The legislature has been challenged on its oversight of the State Auditor’s Office and the time has come to set the record straight.
This entire debate started when the North Dakota State Auditor requested 11 additional staff members. To better understand why such a large increase was warranted, the legislature gave the Legislative Audit and Fiscal Review Committee (LAFRC) the ability to review and approve the Auditor’s pursuit of performance audits. We did so to better understand the request, how performance audits impact the auditor’s primary duty of fiscal audits and judge the need for additional funding and Full-Time Equivalent (FTE) positions. Keep in mind, performance audits account for only a small fraction of the audits conducted by the auditor’s office.
This action by the legislature was wholly appropriate and necessary. The North Dakota State Constitution states that the powers and duties of the State Auditor come from the legislature. Therefore, the legislature has oversight of the auditor and makes decisions on staff requests, length of audits and the quality of all audits including performance audits. The audits are critical to the legislature, because the audits help the legislature make sound policy.
The North Dakota State Constitution and Century Code clearly defines that the auditor works at the discretion of the legislature.
Article V of the North Dakota Constitution Section 2 states: The qualified electors of the state at the times and places of choosing members of the legislative assembly shall choose an Auditor along with all the other statewide offices. The powers and duties of all statewide offices including the auditor must be prescribed by law.

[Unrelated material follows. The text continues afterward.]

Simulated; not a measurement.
{"formula": "RbBe2P3O10", "space_group": "C2/c", "property": "point defect", "of": {"defect": "Be vacancy"}, "method": {"name": "r²SCAN supercell at one k-point, searched from several starting structures in PBEsol, corrected for its size, and set against HSE06's band edges", "program": "VASP 6.6.1, with our DFT code for the band edges and the permittivity, and pydefect 0.10.1 for the correction"}, "notes": ["Charges from +2 to −2 were calculated, in a supercell of 128 atoms whose images lie 12.2 Å apart. There, at one mean-value k-point, away from Γ, VASP relaxed 40 defect structures with PBEsol, and then, with r²SCAN, the best at each charge that the defect held. A relaxation stops, often at its first step in the second functional, once it is predicted to gain under 4 meV more in the first or 8 meV in the second, and that gain is counted. One that runs out of steps may have up to 50 meV left. The size correction (after Kumagai and Oba) uses a static permittivity of 4.7 to 6.1 by axis.", "Each charge's spin was chosen at a k-point that splits degenerate levels, and in PBEsol unless another came close there, so a higher one may be the true one.", "The remaining notes are on the crystal's structure and ground state.", "The gap in r²SCAN is typically 20 to 30% too narrow, by our tests."], "caution": "Some of these results are doubtful; see the notes after them.", "structure": {"cell": {"a": 12.213, "b": 8.715, "c": 8.956, "beta": 117.4}, "sites": [["Rb", "4e", 0, 0.2001, 0.25], ["Be", "8f", 0.2438, 0.0438, 0.0623], ["P", "4e", 0, 0.6188, 0.25], ["P", "8f", 0.1828, 0.1849, 0.7467], ["O", "8f", 0.0486, 0.2709, 0.6523], ["O", "8f", 0.106, 0.4727, 0.8763], ["O", "8f", 0.1707, 0.0675, 0.8625], ["O", "8f", 0.1955, 0.115, 0.6018], ["O", "8f", 0.2246, 0.1893, 0.1629]], "relaxed_in": "r²SCAN", "starting_structure": "a measured one from the Crystallography Open Database"}, "values": {"stable_charges": null, "transition_levels": null, "formation_energy_with_fermi_level_at_valence_band_top_eV": null, "formation_energy_with_fermi_level_in_mid_gap_eV": null}, "ground_state": {"method": "r²SCAN", "program": "our DFT code", "energy_above_hull_meV_per_atom": 0, "magnetic_order": "none"}, "notes_on_the_results": {"notes": ["The band edges are HSE06's, by our DFT code, 7.6 eV apart. Aligned by the mean electrostatic potential, HSE06's valence-band top lies 0.87 eV below r²SCAN's, and its conduction-band bottom 0.31 eV above r²SCAN's, whose gap is 6.42 eV with the supercell's settings. Unless it is said below, a deep level stays put while those edges move, so its depth changes by that edge's shift.", "The defect's levels aren't settled, since at a charge of +2, +1 and 0 a run didn't finish or didn't settle.", "The study goes on without counting those runs of the defect, so none of the numbers below is settled. As the Fermi level rises through the gap, the defect's charge goes from 0 to −1, then −2. (0/−1) isn't settled: it comes out 0.86 eV above the valence-band top and 6.74 eV below the conduction-band bottom, but would move towards the trapped hole's level by as much as that one is too deep. The crossing (0/−2) doesn't depend on that, and lies 2.36 eV above the valence-band top. (−1/−2) lies 3.86 eV above the valence-band top and 3.74 eV below the conduction-band bottom: its hole traps itself on a single O (one with 1 P and 1 Rb neighbours). That comes from the closed shell's own orbital, counted from the band edge, which avoids the self-interaction that spreads such a carrier. This level moves with that edge, so HSE06's shift is no part of its depth.", "At a charge of −2, its 4 nearest O (at first 1.60 to 1.66 Å away) move by 0.2 to 0.6 Å outwards. At a charge of 0, with two unpaired electrons and 58% of the atoms' spin on three O, its 4 nearest O (at first 1.60 to 1.66 Å away) move by up to 0.4 Å outwards. At a charge of −1 the defect has the trapped hole. 76% of its orbital is on one O, with 15% on another O nearby. The first O's bond to P, of 1.47 Å, lengthens by 0.08 Å, and its bond to Rb, of 2.75 Å, lengthens by 0.15 Å. Farther out, two O at 2.52 to 3.18 Å move most, by 0.26 to 0.30 Å.", "Formation energy, not settled: 1.50 eV with the Fermi level in mid-gap (4.44 eV at the valence-band top and −6.03 eV at the conduction-band bottom), under the conditions of growth that favour the defect most, with a chemical potential, counted from the element at 0 K, of −6.01 eV for Be, in equilibrium with O₂ gas at 1000 K and 1 bar and solid RbBeP₃O₉ (structure by analogy). Under the conditions that favour it least, it costs 3.35 eV more. Where the energy is below zero, the defect would form until it had moved the Fermi level.", "At a charge of −1 the defect can capture an electron from the conduction-band bottom, which frees 3.74 eV. Its luminescence isn't settled, since its levels aren't, so these numbers are only for information. The atoms then move, by 4.1 amu^½ Å in mass-weighted distance, and give 1.52 eV to phonons, so the emission peaks at 2.21 eV. Of that relaxation, 0.35 eV is the correction for the cell's size, mostly for the ions' polarisation beyond it. The motion and its forces are only those within the cell. By the forces that set off that motion, the phonons' mean energy is 95 meV, and so the Huang–Rhys factor is 16. That makes the band 0.90 eV wide at half its height in the cold, and 0.92 eV at 300 K. The two states' parabolas cross 0.80 eV up, which is the classical barrier to capture without light. Any error in HSE06's gap passes into these energies.", "At a charge of +2, +1 and 0 at least one starting structure didn't settle, or rearranged the whole cell, and is left out. At a charge of 0 or above, the vacancy's holes can bond the anions around it in many ways. So further starting structures brought those anions together, or moved one towards the empty site. The most promising new structures, if any, were also relaxed in r²SCAN, and count where it finds them clearly lower. A still lower one isn't ruled out. At a charge of +1, r²SCAN's own state would be stable. It is left out, since this method can't put a further hole's energy on the same footing as the trapped first one's, so the defect may well turn positive.", "These further numbers aren't settled. States at a charge of +2 and +1 aren't counted, since this method can't put a further, loosely held hole on the same footing as the trapped first one. If they are counted, then by r²SCAN's own states, at +2, +1, 0, −1 and −2, without the trapped one, (+2/+1) lies 0.12 eV above the valence-band top, and (+1/0) lies 1.14 eV above the valence-band top."], "on_the_method": {"known_error": "This sort of defect wasn't checked systematically, but donors' levels deeper than 0.1 eV were 0.4 eV from measured ones on average, and anion vacancies' 0.6 eV; formation energies were 0.5 eV off for Schottky and Frenkel pairs, nearly all in halides, and a like calculation of neutral oxygen vacancies was 0.8 eV off."}}, "run_times": {"this_property": ["Our DFT code, r²SCAN single point (32 atoms, 3×3×3 k-mesh): 12 s on 4 vCPUs (AMD EPYC).", "Our DFT code, HSE06 single point with band energies (32 atoms, 16 k-points, bands at 1 k-point): 68 s on 16 vCPUs (AMD EPYC).", "Our DFT code, r²SCAN single point with band energies (32 atoms, 48 k-points, bands at 4 k-points): 10 s on 16 vCPUs (AMD EPYC).", "Our DFT code, r²SCAN DFPT Γ-point phonons, permittivity and Born charges with their ground state (32 atoms, 3×3×3 k-mesh, further k-points of its own for the field's response): 52 s on 16 vCPUs (AMD EPYC).", "pydefect, finite-size charge corrections, 29 runs: 2 to 4 s each on 4 vCPUs, summing to 79 s.", "Its runs, timed or not, include those on the perfect crystal, and any on an element, but not those behind its hull of competing phases."]}}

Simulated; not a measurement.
{"material": "amorphous Ge₃₀Sb₁₉Sn₁₂Te₃₉", "nominal_atomic_percent": {"Ge": 30.0, "Sb": 19.0, "Sn": 12.0, "Te": 39.0}, "how_its_cells_were_made": "A learned potential (a NEP) cooled 6 melts of about 100 atoms (starting temperature 1200 K) at 0.7 K/ps, under 0.3 GPa, and another, PET-MAD, annealed them. VASP, in r²SCAN+rVV10 without spin, then relaxed each glass's atoms and volume at 0 K. The melts were cooled under a load, which was chosen to bring six trial glasses near their measured densities. So fast a quench leaves more disorder than a real glass has, and the composition may really crystallise or unmix.", "cells": 6, "density": {"method": "The volume that VASP's r²SCAN+rVV10 gave after the learned potential's quench.", "known_error": "It was about 4% under the measured density in 32 chalcogenide glasses and films.", "g_per_cm3": 5.8}, "thermal_conductivity": {"method": "Calculated by the harmonic theory of Allen and Feldman, in r²SCAN+rVV10 without spin, by our plane-wave PAW DFT code. That relaxed each cell's atoms again at its volume, to 0.003 eV/Å, and found its force constants by perturbation theory, at 300 eV and Γ. They were interpolated to 4×4×4 wavevectors. The long-ranged forces of the Born charges are left out in every cell, where the filled and empty levels at that k-point, which may be a defect's, lie within 0.5 eV, and the levels there are smeared by 0.05 eV. A mode's diffusivity sums its couplings to the others by the heat flux, and we gave that sum's delta function a Gaussian's standard deviation of 0.3 to 0.33 meV, which is four spacings of the lower half of the modes. The modes have Bose–Einstein statistics, and the structure is frozen at every temperature. Anharmonicity, the long free paths of sound waves, any electrons' heat and a film's interfaces are left out.", "known_error": "It usually reads low, and it failed its check on changes. For about 35 chalcogenide glasses and films at room temperature, it gave a median of about 0.75 of the measured value, and 0.6 to 1.15 for eight in ten. Most bulk selenides read about 0.7, as did Ge₂Sb₂Te₅, the best-measured film, while one laboratory's films and two Te-rich glasses mostly read high. It followed the changes among bulk Ge–Ga–Se glasses, but among like tellurides it did worse than assuming none. Other temperatures are unchecked, and many such glasses soften or crystallise below 600 K.", "numerical_tests": "In tests on about ten chalcogenide cells, another k-point moved the value at 300 K by up to 4%, and the recommended 500 eV by about 1% at most. Leaving out the Born charges' forces lowered it by 2 to 6%. VASP's force constants, with our own sum, gave 7% more in one cell. Twice the atoms moved GeSe₂'s by −1 ± 3%.", "at_300_k_w_per_m_k": 0.163, "its_standard_error_over_the_cells": 0.005, "by_cell_at_300_k_w_per_m_k": {"1": 0.161, "2": 0.161, "3": 0.175, "4": 0.139, "5": 0.172, "6": 0.171}, "thermal_diffusivity_at_300_k_mm2_per_s": 0.127, "by_temperature_w_per_m_k": {"100 K": 0.153, "150 K": 0.159, "200 K": 0.161, "250 K": 0.163, "300 K": 0.163, "400 K": 0.164, "500 K": 0.164, "600 K": 0.164}}, "minimum_thermal_conductivity": {"method": "Cahill and Pohl's formula, for comparison, with the speeds of sound from Voigt's averages of VASP's r²SCAN+rVV10 elastic constants. For those a learned potential proposed how the ions follow a strain.", "known_error": "It reads high. For about 35 chalcogenides, the value at 300 K was a median 1.3 times the measured one, and 1.1 to 2.1 for eight in ten. Such cells' Young's moduli average about 14% under the measured ones, so the speeds are probably a little low.", "longitudinal_and_transverse_speeds_km_per_s": [2.62, 1.46], "at_300_k_w_per_m_k": 0.31, "at_high_temperature_w_per_m_k": 0.31}, "thermodynamics": {"method": "Our harmonic sums over the same r²SCAN+rVV10 modes of our DFT code, at constant volume.", "known_error": "They weren't checked against measurements. They leave out anharmonicity, expansion, the glass transition and the configurational entropy.", "heat_capacity_j_per_g_k": {"100 K": 0.183, "150 K": 0.205, "200 K": 0.215, "250 K": 0.22, "300 K": 0.222, "400 K": 0.225, "500 K": 0.227, "600 K": 0.227}, "vibrational_entropy_at_300_k_j_per_k_and_mole_of_atoms": 46.5, "zero_point_energy_mev_per_atom": 20.2}, "vibrations": {"method": "Our sums over the same harmonic r²SCAN+rVV10 modes and Allen–Feldman diffusivities of our DFT code, with the cells pooled. A participation ratio is 1 where all atoms share a mode's energy equally.", "known_error": "They weren't checked against measurements. In four cells of various glasses, VASP's wavenumbers agreed within about 5 cm⁻¹ (root mean square). So small a cell describes the lowest band poorly, and overstates a localised mode's participation ratio.", "columns": ["per cent of the modes", "their mean diffusivity in mm²/s", "per cent of the conductivity at 300 K", "their mean participation ratio at Γ"], "by_wavenumber_per_cm": {"0 to 20": [2.2, 0.555, 10.0, 0.36], "20 to 40": [10.2, 0.302, 25.1, 0.45], "40 to 60": [15.0, 0.214, 26.1, 0.49], "60 to 80": [14.9, 0.16, 19.3, 0.48], "80 to 100": [9.8, 0.097, 7.7, 0.34], "100 to 120": [8.3, 0.064, 4.3, 0.25], "120 to 140": [8.7, 0.054, 3.7, 0.25], "140 to 160": [8.9, 0.034, 2.3, 0.18], "160 to 180": [5.9, 0.016, 0.7, 0.1], "180 to 200": [5.2, 0.009, 0.4, 0.07], "200 to 220": [4.9, 0.009, 0.3, 0.07], "220 to 240": [2.7, 0.005, 0.1, 0.06], "240 to 260": [1.8, 0.004, 0.1, 0.05], "260 to 280": [1.2, 0.002, 0.0, 0.04], "280 to 300": [0.1, 0.0, 0.0, 0.03]}}, "run_times": ["r²SCAN+rVV10 relaxation, perturbation theory and Allen–Feldman sums in our DFT code, 6 runs (97 to 103 atoms): 801 to 4,876 s each on 16 vCPUs (AMD EPYC, Intel Xeon)."]}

Century Code Statue 54-10-01 states: The state auditor shall be vested with the duties, powers and responsibilities involved in performing the post audit of all financial transactions of the state government, detecting and reporting any defaults and determining that expenditures have been made in accordance with law and appropriation acts.
The State Auditor is a fact finder, makes recommendations, and presents the findings to LAFRC. The auditor does not have enforcement powers, because those powers belong to the legislature and the Attorney General.
The legislature needs quality information to make informed decisions when making state policy. Therefore, the legislature is vested in the number of FTEs, length of audits, quality of performance audits and oversight into the auditing process.
The goal of audits is to use the resources of the State of North Dakota to their fullest potential. To accomplish this goal, the legislature and auditor need to work together to make the auditing process effective, efficient and focused on the greatest opportunities and challenges.